Enter Infinite Banking at the individual level. The “you and me” level as Nelson Nash used to say. He would also tell people the banking function doesn’t have to be done with Whole Life. It can be accomplished with a Bank Line of Credit (Home, business, or personal). It can be done with a checking/savings account. However, his conclusion was Whole Life was the best financial vehicle to harness the banking function. Infinite Banking was born and his book Becoming Your Own Banker was written to help people understand a different way of solving for our greatest financial need: financing.
To be clear, Infinite Banking and Whole Life are two separate things. The former is a strategy, the latter is a financial product. IBC requires a financial product. Whole Life doesn’t require Infinite Banking.
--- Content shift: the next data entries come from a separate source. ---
Crystal & Symmetry & Functional & Remark & BaInAlTe$_{4}$–SrInAlTe$_{4}$ mixing energy (P4/nbm endmembers as reference) [meV per atom] \\
\hline
BaSrIn$_{2}$Al$_{2}$Te$_{8}$ & P422, tetragonal & r²SCAN+rVV10 & doubtful: it includes the strain energy of another functional's geometry & 0.684 \\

Ti2Co3NiAl6 in I4mm / PBEsol+SOC (remark: doubtful: it includes the strain energy of another functional's geometry) / TiNi₂Al₃–TiCo₂Al₃ mixing energy (P4/mmm endmembers as reference): 6.693 meV per atom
At the LDA level, Ge8S3Se3Sn2Te4 (Amm2) (remark: doubtful: it includes the strain energy of another functional's geometry) shows an alloy formation enthalpy from the I4mm parent compounds SnGe4Se3Te2 and SnGe4S3Te2 of 3.004 meV atom⁻¹.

What Whole Life accomplishes through its guarantees and predictability is make it the best choice to practice the banking function in your own life. Rather than relying on traditional banks for all the major capital you’ll require in your life, you can instead Become Your Own Banker.
And Whole Life works so well because there is no magic to it. Or as say, “no luck, skill, or guesswork.”
Premiums paid result in guaranteed cash value. Only in a Whole Life policy does the cash value represent the equity you own in the death benefit. Consider a 30 year fixed mortgage as an analogy: level payments for all years where each mortgage payment results in an increasing equity position for the home owner. Same thing for Whole Life where each premium results in a growing equity position of the death benefit until the cash value ultimately must equal the death benefit. This never happens with Universal Life policies.
I’ll explain Universal Life this way: you lease the death benefit, you never own it.
The reason why is because the cost of insurance in Universal policies in designed to increase every year and any additional amount paid above the cost of insurance is unbundled into an interest bearing account which is the cash value in a Universal policy. Since the cash value floats based on whatever interest crediting option available in the product in Universal policies, performance requires “luck, skill, and guesswork”. The cash values must also stay above the increasing cost of insurance or the policy will begin to eat itself. There is nothing certain about Universal policies unlike a Whole Life policy.
To sum up, there’s nothing magical about Infinite Banking and Whole Life. No secret ingredient. Whole Life is based on guaranteed numbers (math). As a result, its performance is guaranteed by the life insurance companies that offer it. Infinite Banking is the idea and strategy eliminating the middle man banking institutions.